You shall be charged a late payment assessment. The late payment 
assessment equals the amount of interest that would have accrued on the 
SLGS securities from the proposed issue date to the date of settlement 
plus an administrative fee of $100 per subscription. Late payment 
assessments are due on demand.

[[Page 260]]

    (i) What happens at redemption? Treasury cannot call a security for 
redemption before maturity. Upon the maturity of a security, we will pay 
the owner the principal amount and interest due. A security scheduled 
for maturity on a non-business day will be redeemed on the next business 
day.
    (j) How will I receive payment? We will make payment by the 
Automated Clearing House (ACH) method for the owner's account at a 
financial institution as designated by the owner. We may use substitute 
payment procedures, instead of ACH, if we consider it to be necessary. 
Any such action is final.
    (k) If I am not an Internet customer, how do I submit transactions 
to DSI? Non-Internet customers may submit transactions by fax at (304) 
480-6818, or by carrier service, U.S. Postal Service (certified or 
registered mail), or other means, to the Bureau of the Public Debt, 
Division of Special Investments, 200 3rd St., P.O. Box 396, Parkersburg, 
WV 26106-0396. Unless requested, DSI will not send a confirmation of 
receipt to non-Internet customers.
    (l) Will the offering be changed during a debt limit contingency? We 
reserve the right to change or suspend the terms and conditions of the 
offering, including provisions relating to subscriptions for, and 
issuance of, SLGS securities, interest payments, early redemptions, 
rollovers, and notices, at any time the Secretary determines that the 
issuance of obligations sufficient to conduct the orderly financing 
operations of the United States cannot be made without exceeding the 
statutory debt limit. We will announce such changes by any means the 
Secretary deems appropriate.
    (m) What transaction requests are unacceptable? A decision to reject 
an unacceptable transaction request is in our sole discretion and is 
final. Although we may waive the right to reject transactions under 
Sec. 344.2(n), Treasury reserves the right:
    (1) To reject any SLGSafe\SM\ Application for Internet Access;
    (2) To reject any electronic or paper transaction request (including 
requests for subscription and redemption, and changes to subscriptions) 
that is unsigned, inappropriately completed, or untimely submitted;
    (3) To refuse to issue any SLGS securities in any case or class of 
cases; and
    (4) To revoke the issuance of any SLGS securities and to declare the 
subscriber ineligible thereafter to subscribe for securities under the 
offering if the Secretary deems that such action is in the public 
interest and any security is issued on the basis of an improper 
certification or other misrepresentation (other than as the result of an 
inadvertent error) or there is an impermissible transaction under 
Sec. 344.2(f).
    (n) Are there any situations in which Treasury may waive these 
regulations? We reserve the right, at our discretion, to waive or modify 
any provision of these regulations in any case or class of cases. We may 
do so if such action is not inconsistent with law and will not subject 
the United States to substantial expense or liability.

------------------------------------------------------------------------

Assigned task:
According to the rules on SLGS securities, when will a security be redeemed if its maturity is scheduled for a non-business day?

------------------------------------------------------------------------

Formula, Symmetry, System, Theory, Remark, Formation energy E_f [eV]
In₆N₅As, "P31m, #157", "neutral arsenic-on-indium antisite (site 3 of 3), 36-atom cell, from the pure elements", r²SCAN+D4, doubtful: it includes the strain energy of another functional's geometry, 2.18
Li2PbSnS2Se2, C2, "neutral H interstitial, 32-atom cell, from the pure elements", DFT-r2SCAN, -, 1.57
In₃Rh₂Hf₃, "P31m, #157", "neutral rhodium-on-hafnium antisite, 48-atom cell, from the pure elements", MACE-MPA-0 (machine-learned potential), -, 1.04
Sr₆SiSn₂, "P31m, #157", "neutral strontium vacancy (11-fold site), 27-atom cell, from the pure elements", DFT-r2SCAN, doubtful: a label or description may not fit the structure that was computed, 1.78
HfZrAuAg, P4mm, "neutral Au-on-Zr antisite, 32-atom cell, from the pure elements", DFT-r2SCAN, -, 0.71
La₈GeTe₄S₃, "R3̄m, #166", "neutral tellurium vacancy (site 1 of 2), 32-atom cell, from the pure elements", DFT-PBEsol, -, 3.64
ordered ScTe₀.₅S₀.₅, "P6₃/mmc, #194", "neutral oxygen in an interstitial position, 32-atom cell, from the pure elements", MACE-MPA-0 (machine-learned potential), -, -3.55
orthorhombic PVO₄, "Cmcm, #63", "neutral phosphorus-on-vanadium antisite, 36-atom cell, from the pure elements", DFT-r2SCAN, not the ground state, 5.78
Bi₂SmO₄Br, "P4/mmm, #123", "neutral bromine vacancy, 32-atom cell, from the pure elements", DFT-PBEsol, -, 2.48
ZnRhSr₂, "R3m, #160", "neutral strontium vacancy (site 2 of 2), 28-atom cell, from the pure elements", r²SCAN+SOC, -, 2.19
ordered Rb₀.₇₅K₀.₂₅H, "Pm3̄m, #221", "neutral potassium vacancy, 32-atom cell, from the pure elements", DFT-PBEsol, -, 2.72
PbAg₂GeS₄, "Ama2, #40", "neutral silver-on-germanium antisite, 32-atom cell, from the pure elements", TM, doubtful: it includes the strain energy of another functional's geometry, 3.33
Y12Ni6Sn, Im-3, "neutral Sn-on-Ni antisite, 38-atom cell, from the pure elements", DFT (LDA), doubtful: it includes the strain energy of another functional's geometry, -0.49
SnPtRh₂, "P4/mmm, #123", "neutral tin vacancy, 32-atom cell, from the pure elements", r²SCAN+SOC, -, 3.44
Al₂CuPt₂FeTi₂, "P4̄m2, #115", "neutral copper-on-iron antisite, 32-atom cell, from the pure elements", mBEEF, doubtful: it includes the strain energy of another functional's geometry, 0.25
Ba2YbReO6, Fm-3m, "neutral Yb vacancy, 40-atom cell, from the pure elements", DFT-r2SCAN, "doubtful: the run may have ended in a false, metastable or unconverged electronic or spin state", 4.82
CsH₄AlO₂F₄, "C2/c, #15", "neutral native hydrogen interstitial, 24-atom cell, from the pure elements", DFT-PBEsol, -, 2.50
Mo₆Nb, "R3̄, #148", "neutral niobium vacancy, 35-atom cell, Nb-rich", DFT-r2SCAN, -, 3.70
AlRbSbH, "R3m, #160", "neutral hydrogen vacancy, 32-atom cell, from the pure elements", DFT-PBEsol, -, 1.09
ZrInSn, Cmcm, "neutral Zr vacancy, 36-atom cell, from the pure elements", GAM, doubtful: it includes the strain energy of another functional's geometry, 2.37
CoP₂O₇, "C2, #5", "neutral cobalt-on-phosphorus antisite, 30-atom cell, from the pure elements", r²SCAN+rVV10, -, 6.30
AlCu₃Nb₂, "P6₃/mmc, #194", "neutral copper-on-aluminum antisite, 36-atom cell, from the pure elements", r²SCAN+D3(BJ)-ATM, doubtful: it includes the strain energy of another functional's geometry, 1.41
AgAlSnTe4, I-4, "neutral Te vacancy, 35-atom cell, from the pure elements", DFT-HSE06, doubtful: it includes the strain energy of another functional's geometry, 1.65
ZnSn₂O₃, "Pmn2₁, #31", "neutral zinc vacancy, 24-atom cell, from the pure elements", DFT-r2SCAN, doubtful: it includes the strain energy of another functional's geometry, 2.47
Si6Ge5Sn, Pm, "neutral Si vacancy (site 1 of 6), 24-atom cell, from the pure elements", DFT-PBEsol, -, 2.41
ZnSnBaSb₂, "Cc, #9", "neutral tin-on-zinc antisite, 30-atom cell, from the pure elements", DFT-HSE06, doubtful: it includes the strain energy of another functional's geometry, 1.15
ScCu4Ga3O8, P2/m, "neutral O vacancy (site 3 of 4), 32-atom cell, from the pure elements", r²SCAN+rVV10, doubtful: it includes the strain energy of another functional's geometry, 5.43
InAlAsSb, Pmn21, "neutral As-on-Al antisite, 32-atom cell, from the pure elements", r²SCAN+D4, doubtful: it includes the strain energy of another functional's geometry, 1.95
ordered Rb₀.₅K₁.₅CuAs, "Pm, #6", "neutral arsenic vacancy (8-fold site), 32-atom cell, from the pure elements", DFT-HSE06, doubtful: a label or description may not fit the structure that was computed, 3.78
Al₄Ga₃P₆As, "R3m, #160", "neutral aluminum-on-gallium antisite (next to 1 As and 3 P), 42-atom cell, from the pure elements", WC, doubtful: it includes the strain energy of another functional's geometry, -0.40
Cu2SiSe4, I-42m, "neutral Cu vacancy, 35-atom cell, from the pure elements", vdW-DF3-opt1, doubtful: it includes the strain energy of another functional's geometry, 1.26
Bi₃Sc₈AsTe₄, "R3̄m, #166", "neutral bismuth vacancy, 32-atom cell, from the pure elements", DFT-PBEsol, -, 2.62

Simulation summary

With PBEsol, we obtain for BaHfV2O8 (barium hafnium vanadium oxide) (space group P-3m1, no. 164) (biaxially strained by -1% in the (10-10) plane) a calculated band-gap energy of 3.13 eV.

Calculations on La2Ni2Sn intermetallic (space group Immm, no. 71) with HISS+SOC yield a calculated band-gap energy of 0.00 eV.

With DD-r2SCANH, we obtain for osmium(VIII) oxide (space group I-42m, no. 121) (at a pressure of 8 GPa) a calculated band-gap energy of 5.22 eV.

Calculations on ordered Hf0.25Zr0.5Ti0.25N (space group P-6m2, no. 187) with HSEsol yield a calculated band-gap energy of 0.00 eV.

Calculations on ZrTiIr6 (space group P4/mmm) with HSE06 yield a calculated band-gap energy of 0.00 eV.

Calculations on Au2MgSiSe4 (space group I-42m, no. 121) with HISS+SOC yield a calculated band-gap energy of 1.21 eV.

With evGW@r2SCAN, we obtain for W3S5Se (space group P3m1, no. 156) a calculated band-gap energy of 1.54 eV.

With HSE06, we obtain for ordered Ga0.75Al0.25Sb (space group Amm2, no. 38) a calculated band-gap energy of 0.92 eV.

Calculations on TaCu3 (space group P63/mmc) with HSE06 yield a calculated band-gap energy of 0.00 eV.

Calculations on Mo4Ag intermetallic (space group I4/m, no. 87) with HSE06 yield a calculated band-gap energy of 0.00 eV.

With HSE06, we obtain for RuRhAl (space group Cmcm) a calculated band-gap energy of 0.00 eV.

Calculations on Al6GaSb4As3 (space group R3m, no. 160) with r2SCAN yield a calculated band-gap energy of 0.71 eV.

With PBEsol+SOC, we obtain for IrNiCuAl3 intermetallic (space group P4mm, no. 99) a calculated band-gap energy of 0.00 eV.

With r2SCAN, we obtain for ZnBeSeTe (space group Pmm2, no. 25) a calculated band-gap energy of 1.92 eV.

Calculations on Sc3PtCu2 intermetallic (space group P2/m, no. 10) with PBEsol yield a calculated band-gap energy of 0.00 eV.

With TPSSh, we obtain for Cd2CuAs2O8 (space group P-1, no. 2) a calculated band-gap energy of 2.63 eV.

In experiments on CdZn3Se4 (alloy, F-43m), the band gap is 2.46 eV (film, 15 K, photoluminescence). With DD-RSH-CAM, we obtain for CdZn3Se4 (space group R3m) (+2.4% biaxial strain in the (11-20) plane, other dimensions held) a calculated band-gap energy of 1.84 eV.

Calculations on calcium metavanadate (space group C2/m, no. 12) with HISS yield a calculated band-gap energy of 5.18 eV.

Calculations on ordered In0.5Ga0.5S0.75Se0.25 (space group P3m1, no. 156) (at a pressure of 3 GPa) with r2SCAN50 yield a calculated band-gap energy of 3.90 eV.

With LDA, we obtain for Cd4Pt2InAl (space group P-6m2) (on the lattice of Mg4Pt2InAl) a calculated band-gap energy of 0.00 eV.

With HSE06, we obtain for AlB2N3 (space group Cm, no. 8) (at a pressure of 7.5 GPa) a calculated band-gap energy of 3.94 eV.

As measured, unstrained MgSe (zincblende, F-43m) has a band gap of 4.0 eV. With r2SCAN, we obtain for zinc-blende MgSe (space group F-43m) (+1% biaxial strain in the (110) plane) a calculated band-gap energy of 3.21 eV.

With PBEsol+DMFT, we obtain for TiCo4Cu3 (space group I4/mmm) a calculated band-gap energy of 0.00 eV.

Calculations on Ta2MoN3 (tantalum molybdenum nitride) (space group R32, no. 155) (+1% uniaxial deformation along [0001]) with PBEsol+DMFT yield a calculated band-gap energy of 0.00 eV.

Calculations on Y4Zr intermetallic (space group I4/m, no. 87) with r2SCAN yield a calculated band-gap energy of 0.00 eV.

With evGW0@r2SCAN, we obtain for ordered In0.2Al0.8As0.8Sb0.2 (space group Imm2, no. 44) a calculated band-gap energy of 1.76 eV.

With HSE06+D3(BJ), we obtain for selenium disulfide (space group C2, no. 5) (+1% uniaxial deformation along [010]) a calculated band-gap energy of 2.36 eV.

With PBEsol+D3(BJ), we obtain for ordered BeMgS0.5Te1.5 (space group Pmm2, no. 25) a calculated band-gap energy of 1.74 eV.

Calculations on ZrCoNiSi2 (space group I-4m2) (-1% uniaxial strain along [001]) with PBEsol yield a calculated band-gap energy of 0.00 eV.

Calculations on barium sulfite (space group P21/m, no. 11) with LDA yield a calculated band-gap energy of 4.25 eV.

Calculations on Pb4SeS2Te (space group Cmmm) with revM06 yield a calculated band-gap energy of 1.99 eV.

Calculations on ordered Zn0.25Hg0.75Te (space group R3m, no. 160) with HSE12s yield a calculated band-gap energy of 0.37 eV.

------------------------------------------------------------------------

Answer box:
On the next business day.